TASK DETAILS: Scan the entries below. List each line with "alloy".

Segment Start: DATASET RECORDS

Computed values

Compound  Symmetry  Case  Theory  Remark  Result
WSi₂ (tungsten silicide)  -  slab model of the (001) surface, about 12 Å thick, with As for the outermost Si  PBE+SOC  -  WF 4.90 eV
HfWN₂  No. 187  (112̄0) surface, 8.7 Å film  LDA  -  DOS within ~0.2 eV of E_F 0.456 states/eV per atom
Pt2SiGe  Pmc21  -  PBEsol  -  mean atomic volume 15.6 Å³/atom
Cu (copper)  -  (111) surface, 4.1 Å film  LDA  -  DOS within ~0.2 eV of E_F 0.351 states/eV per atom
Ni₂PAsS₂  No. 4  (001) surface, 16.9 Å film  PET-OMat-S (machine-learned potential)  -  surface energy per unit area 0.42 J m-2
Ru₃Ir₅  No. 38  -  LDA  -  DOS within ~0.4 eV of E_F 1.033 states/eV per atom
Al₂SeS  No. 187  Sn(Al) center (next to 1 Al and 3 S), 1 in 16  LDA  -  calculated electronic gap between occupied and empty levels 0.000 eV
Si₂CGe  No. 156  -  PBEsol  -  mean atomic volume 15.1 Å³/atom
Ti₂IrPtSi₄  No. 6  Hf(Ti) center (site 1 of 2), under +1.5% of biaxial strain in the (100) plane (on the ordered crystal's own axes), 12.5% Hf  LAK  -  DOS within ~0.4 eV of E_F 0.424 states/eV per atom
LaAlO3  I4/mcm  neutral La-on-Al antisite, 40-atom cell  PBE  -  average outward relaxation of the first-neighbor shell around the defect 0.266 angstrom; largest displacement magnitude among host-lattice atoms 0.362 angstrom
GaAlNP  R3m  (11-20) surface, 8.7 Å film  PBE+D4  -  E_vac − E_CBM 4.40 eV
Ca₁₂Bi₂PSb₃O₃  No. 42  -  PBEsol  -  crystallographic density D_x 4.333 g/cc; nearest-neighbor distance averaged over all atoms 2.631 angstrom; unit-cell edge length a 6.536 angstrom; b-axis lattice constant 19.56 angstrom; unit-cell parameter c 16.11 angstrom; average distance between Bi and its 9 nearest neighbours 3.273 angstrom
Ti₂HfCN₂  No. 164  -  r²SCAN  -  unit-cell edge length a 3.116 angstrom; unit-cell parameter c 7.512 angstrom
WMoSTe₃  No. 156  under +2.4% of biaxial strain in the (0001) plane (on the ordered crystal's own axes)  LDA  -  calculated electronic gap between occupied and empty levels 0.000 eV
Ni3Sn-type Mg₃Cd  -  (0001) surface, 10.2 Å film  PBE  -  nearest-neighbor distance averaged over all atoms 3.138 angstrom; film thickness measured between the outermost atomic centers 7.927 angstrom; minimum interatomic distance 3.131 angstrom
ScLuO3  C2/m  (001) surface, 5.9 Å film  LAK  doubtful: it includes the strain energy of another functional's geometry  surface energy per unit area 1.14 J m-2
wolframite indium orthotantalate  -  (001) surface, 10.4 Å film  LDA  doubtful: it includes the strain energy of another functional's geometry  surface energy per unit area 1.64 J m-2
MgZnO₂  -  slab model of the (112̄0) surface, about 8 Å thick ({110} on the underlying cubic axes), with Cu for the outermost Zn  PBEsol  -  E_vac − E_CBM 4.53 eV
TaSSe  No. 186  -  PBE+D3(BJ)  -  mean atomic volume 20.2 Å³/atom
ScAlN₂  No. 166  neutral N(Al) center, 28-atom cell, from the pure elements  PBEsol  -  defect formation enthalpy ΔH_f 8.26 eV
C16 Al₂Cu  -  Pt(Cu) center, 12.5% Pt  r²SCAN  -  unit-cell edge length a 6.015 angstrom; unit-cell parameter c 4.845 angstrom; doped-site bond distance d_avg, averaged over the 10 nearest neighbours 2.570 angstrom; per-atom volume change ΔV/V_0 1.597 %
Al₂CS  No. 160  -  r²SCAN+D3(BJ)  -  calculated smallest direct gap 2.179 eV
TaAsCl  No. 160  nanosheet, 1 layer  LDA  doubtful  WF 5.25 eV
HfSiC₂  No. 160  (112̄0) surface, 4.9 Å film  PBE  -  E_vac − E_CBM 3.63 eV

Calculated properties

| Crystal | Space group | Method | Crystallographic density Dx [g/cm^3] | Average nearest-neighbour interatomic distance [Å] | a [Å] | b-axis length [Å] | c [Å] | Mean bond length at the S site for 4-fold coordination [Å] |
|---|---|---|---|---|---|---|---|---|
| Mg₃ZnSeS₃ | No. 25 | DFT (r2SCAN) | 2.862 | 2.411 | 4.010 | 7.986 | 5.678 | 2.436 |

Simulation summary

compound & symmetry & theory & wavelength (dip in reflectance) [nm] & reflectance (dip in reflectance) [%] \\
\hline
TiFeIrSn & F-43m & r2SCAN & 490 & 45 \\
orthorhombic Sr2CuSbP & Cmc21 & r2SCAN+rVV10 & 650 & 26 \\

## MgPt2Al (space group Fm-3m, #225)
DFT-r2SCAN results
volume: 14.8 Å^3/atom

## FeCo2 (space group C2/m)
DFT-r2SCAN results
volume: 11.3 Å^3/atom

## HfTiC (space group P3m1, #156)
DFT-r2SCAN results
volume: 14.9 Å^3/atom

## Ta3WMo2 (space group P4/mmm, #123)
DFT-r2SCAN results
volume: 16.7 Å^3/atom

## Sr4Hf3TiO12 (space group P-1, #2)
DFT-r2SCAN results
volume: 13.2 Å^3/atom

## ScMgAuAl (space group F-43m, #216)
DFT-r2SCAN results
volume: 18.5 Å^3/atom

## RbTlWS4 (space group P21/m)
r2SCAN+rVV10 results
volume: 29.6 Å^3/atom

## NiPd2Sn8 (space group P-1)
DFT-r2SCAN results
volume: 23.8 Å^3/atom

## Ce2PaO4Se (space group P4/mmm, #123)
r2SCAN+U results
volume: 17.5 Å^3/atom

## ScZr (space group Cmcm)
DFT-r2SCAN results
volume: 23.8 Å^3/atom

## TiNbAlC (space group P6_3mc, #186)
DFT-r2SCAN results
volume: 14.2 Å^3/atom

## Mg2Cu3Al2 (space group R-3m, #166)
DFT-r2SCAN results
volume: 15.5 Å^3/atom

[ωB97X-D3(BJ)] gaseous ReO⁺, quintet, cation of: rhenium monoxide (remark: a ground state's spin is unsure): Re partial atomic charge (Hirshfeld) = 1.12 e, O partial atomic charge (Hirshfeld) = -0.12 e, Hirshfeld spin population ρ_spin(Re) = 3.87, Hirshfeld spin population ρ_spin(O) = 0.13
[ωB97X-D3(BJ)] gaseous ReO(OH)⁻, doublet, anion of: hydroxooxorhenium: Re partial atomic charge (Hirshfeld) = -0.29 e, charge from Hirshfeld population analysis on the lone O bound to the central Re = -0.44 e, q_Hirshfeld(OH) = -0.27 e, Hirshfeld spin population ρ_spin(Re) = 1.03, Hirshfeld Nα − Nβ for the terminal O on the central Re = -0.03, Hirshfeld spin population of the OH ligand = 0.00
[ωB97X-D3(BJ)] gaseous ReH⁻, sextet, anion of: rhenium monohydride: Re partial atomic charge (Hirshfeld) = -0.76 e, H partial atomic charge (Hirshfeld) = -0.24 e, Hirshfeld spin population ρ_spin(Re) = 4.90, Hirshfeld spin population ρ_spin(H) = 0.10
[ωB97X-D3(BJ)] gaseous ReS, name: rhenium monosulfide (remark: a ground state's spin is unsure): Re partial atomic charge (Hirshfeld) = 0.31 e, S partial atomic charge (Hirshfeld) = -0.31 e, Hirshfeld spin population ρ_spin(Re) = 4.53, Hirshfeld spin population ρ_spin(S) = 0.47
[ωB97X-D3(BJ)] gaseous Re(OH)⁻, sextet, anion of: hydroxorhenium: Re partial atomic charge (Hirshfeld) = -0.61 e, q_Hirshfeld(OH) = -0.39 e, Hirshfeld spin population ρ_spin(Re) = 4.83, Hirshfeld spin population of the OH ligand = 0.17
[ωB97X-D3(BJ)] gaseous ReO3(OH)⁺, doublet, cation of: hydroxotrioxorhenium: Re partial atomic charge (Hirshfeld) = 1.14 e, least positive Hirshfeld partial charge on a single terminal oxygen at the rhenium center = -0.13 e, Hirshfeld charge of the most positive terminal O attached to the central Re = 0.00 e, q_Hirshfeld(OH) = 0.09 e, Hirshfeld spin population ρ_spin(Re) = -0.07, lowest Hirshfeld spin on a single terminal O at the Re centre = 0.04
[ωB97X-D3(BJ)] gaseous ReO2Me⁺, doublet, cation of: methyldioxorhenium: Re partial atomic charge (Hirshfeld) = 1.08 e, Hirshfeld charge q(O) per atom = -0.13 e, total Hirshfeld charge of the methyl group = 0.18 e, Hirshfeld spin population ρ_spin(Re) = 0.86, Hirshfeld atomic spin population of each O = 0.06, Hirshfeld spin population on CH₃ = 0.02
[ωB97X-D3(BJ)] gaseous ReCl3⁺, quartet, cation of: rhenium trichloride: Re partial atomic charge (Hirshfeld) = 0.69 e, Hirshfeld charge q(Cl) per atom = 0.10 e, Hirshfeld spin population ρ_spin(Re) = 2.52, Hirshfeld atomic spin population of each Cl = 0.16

Segment End: DATASET RECORDS
Segment Start: DATASET RECORDS

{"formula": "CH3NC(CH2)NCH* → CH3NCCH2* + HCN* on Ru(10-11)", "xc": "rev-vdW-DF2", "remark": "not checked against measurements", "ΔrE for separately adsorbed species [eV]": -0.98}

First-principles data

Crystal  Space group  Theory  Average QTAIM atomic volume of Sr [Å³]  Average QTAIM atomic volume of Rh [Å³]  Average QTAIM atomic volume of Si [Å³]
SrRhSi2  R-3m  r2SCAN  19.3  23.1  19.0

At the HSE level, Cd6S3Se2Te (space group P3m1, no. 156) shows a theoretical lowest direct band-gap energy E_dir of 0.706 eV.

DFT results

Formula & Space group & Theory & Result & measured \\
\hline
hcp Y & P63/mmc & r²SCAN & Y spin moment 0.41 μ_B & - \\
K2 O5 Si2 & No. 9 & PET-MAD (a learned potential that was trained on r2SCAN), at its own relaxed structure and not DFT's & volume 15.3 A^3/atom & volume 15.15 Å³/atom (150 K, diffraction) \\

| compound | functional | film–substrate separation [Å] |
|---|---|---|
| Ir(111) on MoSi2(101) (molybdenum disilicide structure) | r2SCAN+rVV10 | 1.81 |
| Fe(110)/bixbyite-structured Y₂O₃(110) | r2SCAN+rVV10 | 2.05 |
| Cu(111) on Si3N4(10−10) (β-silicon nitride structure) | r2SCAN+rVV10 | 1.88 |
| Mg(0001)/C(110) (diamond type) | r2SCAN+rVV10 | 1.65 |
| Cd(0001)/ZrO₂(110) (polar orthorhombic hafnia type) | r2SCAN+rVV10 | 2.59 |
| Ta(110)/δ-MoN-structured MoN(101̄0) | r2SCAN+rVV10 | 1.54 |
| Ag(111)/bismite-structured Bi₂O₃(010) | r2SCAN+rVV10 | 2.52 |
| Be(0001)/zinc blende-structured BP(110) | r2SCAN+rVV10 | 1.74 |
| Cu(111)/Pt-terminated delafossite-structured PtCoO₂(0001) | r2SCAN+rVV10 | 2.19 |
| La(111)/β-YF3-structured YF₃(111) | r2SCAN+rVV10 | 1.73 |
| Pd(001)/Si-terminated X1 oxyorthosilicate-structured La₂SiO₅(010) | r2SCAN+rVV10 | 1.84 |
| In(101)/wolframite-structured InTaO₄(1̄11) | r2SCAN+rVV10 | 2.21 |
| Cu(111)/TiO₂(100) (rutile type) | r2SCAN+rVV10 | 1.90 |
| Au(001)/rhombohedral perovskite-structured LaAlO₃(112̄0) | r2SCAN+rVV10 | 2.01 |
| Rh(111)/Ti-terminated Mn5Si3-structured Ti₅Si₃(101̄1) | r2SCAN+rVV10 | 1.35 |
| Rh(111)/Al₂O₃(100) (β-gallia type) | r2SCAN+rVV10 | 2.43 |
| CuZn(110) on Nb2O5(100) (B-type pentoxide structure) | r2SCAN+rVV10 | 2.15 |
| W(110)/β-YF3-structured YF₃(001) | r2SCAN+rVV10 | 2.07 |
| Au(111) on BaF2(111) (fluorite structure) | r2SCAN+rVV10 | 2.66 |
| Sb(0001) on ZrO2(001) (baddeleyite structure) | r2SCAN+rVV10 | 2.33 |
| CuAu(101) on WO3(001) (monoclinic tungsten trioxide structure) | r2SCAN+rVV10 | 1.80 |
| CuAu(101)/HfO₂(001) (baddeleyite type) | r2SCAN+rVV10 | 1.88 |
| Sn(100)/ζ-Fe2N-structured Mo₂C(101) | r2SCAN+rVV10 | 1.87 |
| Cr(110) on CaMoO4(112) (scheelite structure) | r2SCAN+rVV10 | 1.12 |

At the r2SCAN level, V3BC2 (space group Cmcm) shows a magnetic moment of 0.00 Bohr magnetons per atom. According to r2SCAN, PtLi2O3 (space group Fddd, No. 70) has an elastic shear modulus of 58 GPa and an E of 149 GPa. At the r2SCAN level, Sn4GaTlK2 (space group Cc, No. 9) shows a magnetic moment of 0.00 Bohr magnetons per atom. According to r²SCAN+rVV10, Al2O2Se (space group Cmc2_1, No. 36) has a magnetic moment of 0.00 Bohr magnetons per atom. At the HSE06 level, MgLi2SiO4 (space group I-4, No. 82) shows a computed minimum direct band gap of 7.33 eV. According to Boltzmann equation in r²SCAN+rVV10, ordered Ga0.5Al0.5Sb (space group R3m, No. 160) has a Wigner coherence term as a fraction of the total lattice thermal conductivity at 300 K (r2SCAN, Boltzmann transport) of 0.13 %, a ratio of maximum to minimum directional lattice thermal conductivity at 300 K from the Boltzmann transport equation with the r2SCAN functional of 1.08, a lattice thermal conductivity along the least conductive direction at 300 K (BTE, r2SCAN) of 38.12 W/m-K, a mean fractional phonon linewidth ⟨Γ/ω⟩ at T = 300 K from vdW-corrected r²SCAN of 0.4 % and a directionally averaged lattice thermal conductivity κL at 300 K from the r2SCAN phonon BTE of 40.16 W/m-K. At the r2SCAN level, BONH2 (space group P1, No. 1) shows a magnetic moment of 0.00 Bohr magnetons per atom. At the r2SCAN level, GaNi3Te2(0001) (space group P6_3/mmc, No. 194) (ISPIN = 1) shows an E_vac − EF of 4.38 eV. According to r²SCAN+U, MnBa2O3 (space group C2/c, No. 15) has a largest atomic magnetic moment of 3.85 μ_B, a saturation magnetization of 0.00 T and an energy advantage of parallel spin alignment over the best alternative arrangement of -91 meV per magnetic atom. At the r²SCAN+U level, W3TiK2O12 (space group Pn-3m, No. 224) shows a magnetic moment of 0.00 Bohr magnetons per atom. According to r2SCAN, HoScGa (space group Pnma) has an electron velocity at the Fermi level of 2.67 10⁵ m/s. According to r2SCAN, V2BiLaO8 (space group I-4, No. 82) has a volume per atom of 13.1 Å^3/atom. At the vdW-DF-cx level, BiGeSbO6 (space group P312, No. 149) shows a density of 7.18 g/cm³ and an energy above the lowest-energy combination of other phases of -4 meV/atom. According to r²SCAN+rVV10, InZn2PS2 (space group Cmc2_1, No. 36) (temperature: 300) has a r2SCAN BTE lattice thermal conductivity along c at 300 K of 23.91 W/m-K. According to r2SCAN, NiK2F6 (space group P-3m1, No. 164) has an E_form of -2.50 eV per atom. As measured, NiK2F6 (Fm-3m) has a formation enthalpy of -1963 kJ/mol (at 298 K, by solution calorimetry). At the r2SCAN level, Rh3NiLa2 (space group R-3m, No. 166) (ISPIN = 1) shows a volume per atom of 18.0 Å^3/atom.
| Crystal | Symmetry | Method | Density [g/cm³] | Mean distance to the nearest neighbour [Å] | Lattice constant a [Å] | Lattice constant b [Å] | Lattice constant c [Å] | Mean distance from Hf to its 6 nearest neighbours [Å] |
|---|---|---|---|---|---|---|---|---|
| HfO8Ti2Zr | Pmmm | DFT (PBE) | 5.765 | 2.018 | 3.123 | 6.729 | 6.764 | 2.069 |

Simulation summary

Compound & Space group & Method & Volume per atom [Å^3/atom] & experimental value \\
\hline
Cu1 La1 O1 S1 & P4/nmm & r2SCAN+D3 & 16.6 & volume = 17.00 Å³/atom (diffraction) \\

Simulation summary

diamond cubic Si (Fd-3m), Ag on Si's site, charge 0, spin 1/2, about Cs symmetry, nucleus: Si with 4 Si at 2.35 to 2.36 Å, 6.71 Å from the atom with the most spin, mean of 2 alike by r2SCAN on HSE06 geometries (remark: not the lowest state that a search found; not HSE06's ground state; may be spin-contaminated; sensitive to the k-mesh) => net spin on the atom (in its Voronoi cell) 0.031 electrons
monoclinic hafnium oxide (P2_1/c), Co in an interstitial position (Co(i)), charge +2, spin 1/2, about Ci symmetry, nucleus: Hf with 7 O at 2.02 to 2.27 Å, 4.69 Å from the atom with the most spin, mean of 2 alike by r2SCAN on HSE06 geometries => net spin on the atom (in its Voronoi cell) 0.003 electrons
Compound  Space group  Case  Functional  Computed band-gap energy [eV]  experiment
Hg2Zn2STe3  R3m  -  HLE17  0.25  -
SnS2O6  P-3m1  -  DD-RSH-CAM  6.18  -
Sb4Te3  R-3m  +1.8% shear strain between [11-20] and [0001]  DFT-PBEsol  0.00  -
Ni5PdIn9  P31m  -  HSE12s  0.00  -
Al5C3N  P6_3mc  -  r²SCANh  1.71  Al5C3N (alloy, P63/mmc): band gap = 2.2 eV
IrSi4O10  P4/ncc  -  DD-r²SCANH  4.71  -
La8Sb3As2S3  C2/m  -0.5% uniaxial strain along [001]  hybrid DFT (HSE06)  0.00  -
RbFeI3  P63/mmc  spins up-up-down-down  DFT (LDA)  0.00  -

Segment End: DATASET RECORDS
Segment Start: DATASET RECORDS

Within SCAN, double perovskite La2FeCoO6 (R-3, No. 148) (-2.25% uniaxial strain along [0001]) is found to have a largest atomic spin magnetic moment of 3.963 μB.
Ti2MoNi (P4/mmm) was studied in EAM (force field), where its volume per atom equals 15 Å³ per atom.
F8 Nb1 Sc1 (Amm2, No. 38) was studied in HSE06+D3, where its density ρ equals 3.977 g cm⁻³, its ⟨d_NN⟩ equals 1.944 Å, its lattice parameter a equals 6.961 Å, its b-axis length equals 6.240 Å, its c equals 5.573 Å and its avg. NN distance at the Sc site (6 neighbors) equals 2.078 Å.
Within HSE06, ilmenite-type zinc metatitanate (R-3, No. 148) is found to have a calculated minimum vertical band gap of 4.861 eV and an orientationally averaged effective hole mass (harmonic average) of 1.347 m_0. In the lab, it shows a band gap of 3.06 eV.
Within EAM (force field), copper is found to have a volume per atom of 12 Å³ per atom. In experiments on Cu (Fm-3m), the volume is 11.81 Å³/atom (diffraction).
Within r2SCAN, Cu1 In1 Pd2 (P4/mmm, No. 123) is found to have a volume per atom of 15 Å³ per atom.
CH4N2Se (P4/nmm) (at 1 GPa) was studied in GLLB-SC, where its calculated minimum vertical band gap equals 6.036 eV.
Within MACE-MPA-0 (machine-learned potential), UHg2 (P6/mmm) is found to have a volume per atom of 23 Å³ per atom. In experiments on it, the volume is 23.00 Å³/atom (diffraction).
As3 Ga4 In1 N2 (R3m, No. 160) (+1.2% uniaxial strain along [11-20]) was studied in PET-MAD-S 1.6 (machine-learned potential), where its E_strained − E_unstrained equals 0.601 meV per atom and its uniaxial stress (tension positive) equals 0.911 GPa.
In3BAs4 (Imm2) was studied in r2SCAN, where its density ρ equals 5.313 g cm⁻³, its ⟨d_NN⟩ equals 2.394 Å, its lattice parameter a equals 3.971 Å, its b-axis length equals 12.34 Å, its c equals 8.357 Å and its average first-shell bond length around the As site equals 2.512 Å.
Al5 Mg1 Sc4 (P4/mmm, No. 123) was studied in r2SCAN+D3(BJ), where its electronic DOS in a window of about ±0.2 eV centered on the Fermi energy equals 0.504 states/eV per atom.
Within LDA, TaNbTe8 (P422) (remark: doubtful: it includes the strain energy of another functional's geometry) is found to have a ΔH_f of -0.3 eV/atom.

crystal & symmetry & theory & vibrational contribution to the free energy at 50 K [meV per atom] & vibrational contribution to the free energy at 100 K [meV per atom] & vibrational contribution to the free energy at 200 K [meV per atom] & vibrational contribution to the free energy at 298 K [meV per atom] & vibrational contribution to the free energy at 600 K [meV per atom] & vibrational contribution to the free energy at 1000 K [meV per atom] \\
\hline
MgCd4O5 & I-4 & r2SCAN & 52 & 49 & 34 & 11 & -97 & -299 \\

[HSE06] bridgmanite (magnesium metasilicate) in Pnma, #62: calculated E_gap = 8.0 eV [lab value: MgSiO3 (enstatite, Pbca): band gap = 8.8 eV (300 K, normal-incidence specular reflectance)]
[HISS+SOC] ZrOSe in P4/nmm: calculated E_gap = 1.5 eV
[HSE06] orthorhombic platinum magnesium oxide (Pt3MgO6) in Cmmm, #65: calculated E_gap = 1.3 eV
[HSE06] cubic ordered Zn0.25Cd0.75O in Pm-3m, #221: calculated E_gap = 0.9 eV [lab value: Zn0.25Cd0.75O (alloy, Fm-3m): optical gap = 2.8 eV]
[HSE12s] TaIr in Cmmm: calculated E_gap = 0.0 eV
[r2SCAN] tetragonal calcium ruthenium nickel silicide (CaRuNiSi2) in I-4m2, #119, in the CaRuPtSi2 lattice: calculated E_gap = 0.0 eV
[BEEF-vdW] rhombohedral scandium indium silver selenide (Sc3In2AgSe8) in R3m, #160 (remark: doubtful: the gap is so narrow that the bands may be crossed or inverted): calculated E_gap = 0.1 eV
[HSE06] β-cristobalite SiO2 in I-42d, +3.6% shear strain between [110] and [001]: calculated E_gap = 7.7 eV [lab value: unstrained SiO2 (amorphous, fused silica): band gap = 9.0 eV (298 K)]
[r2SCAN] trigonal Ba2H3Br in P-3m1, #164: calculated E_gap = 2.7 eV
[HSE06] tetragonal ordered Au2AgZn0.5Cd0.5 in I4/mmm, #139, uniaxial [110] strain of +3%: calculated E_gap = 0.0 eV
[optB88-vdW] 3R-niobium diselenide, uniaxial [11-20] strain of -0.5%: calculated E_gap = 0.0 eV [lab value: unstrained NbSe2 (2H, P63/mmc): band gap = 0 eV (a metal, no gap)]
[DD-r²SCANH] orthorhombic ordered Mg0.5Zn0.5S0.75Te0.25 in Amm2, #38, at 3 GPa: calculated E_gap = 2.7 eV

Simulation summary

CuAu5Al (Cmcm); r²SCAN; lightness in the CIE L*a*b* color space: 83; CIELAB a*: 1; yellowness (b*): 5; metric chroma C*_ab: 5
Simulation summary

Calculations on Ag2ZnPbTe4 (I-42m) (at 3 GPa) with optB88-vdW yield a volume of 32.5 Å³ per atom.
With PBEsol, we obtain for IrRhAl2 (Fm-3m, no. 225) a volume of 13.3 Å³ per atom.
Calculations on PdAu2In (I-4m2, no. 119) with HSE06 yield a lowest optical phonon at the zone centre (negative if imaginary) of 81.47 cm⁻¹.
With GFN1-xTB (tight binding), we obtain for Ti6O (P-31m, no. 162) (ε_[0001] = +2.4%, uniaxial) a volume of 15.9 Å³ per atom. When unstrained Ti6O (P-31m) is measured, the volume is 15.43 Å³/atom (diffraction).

Segment End: DATASET RECORDS

RESPONSE TO THIS TASK:
Al5C3N  P6_3mc  -  r²SCANh  1.71  Al5C3N (alloy, P63/mmc): band gap = 2.2 eV
[HSE06] cubic ordered Zn0.25Cd0.75O in Pm-3m, #221: calculated E_gap = 0.9 eV [lab value: Zn0.25Cd0.75O (alloy, Fm-3m): optical gap = 2.8 eV]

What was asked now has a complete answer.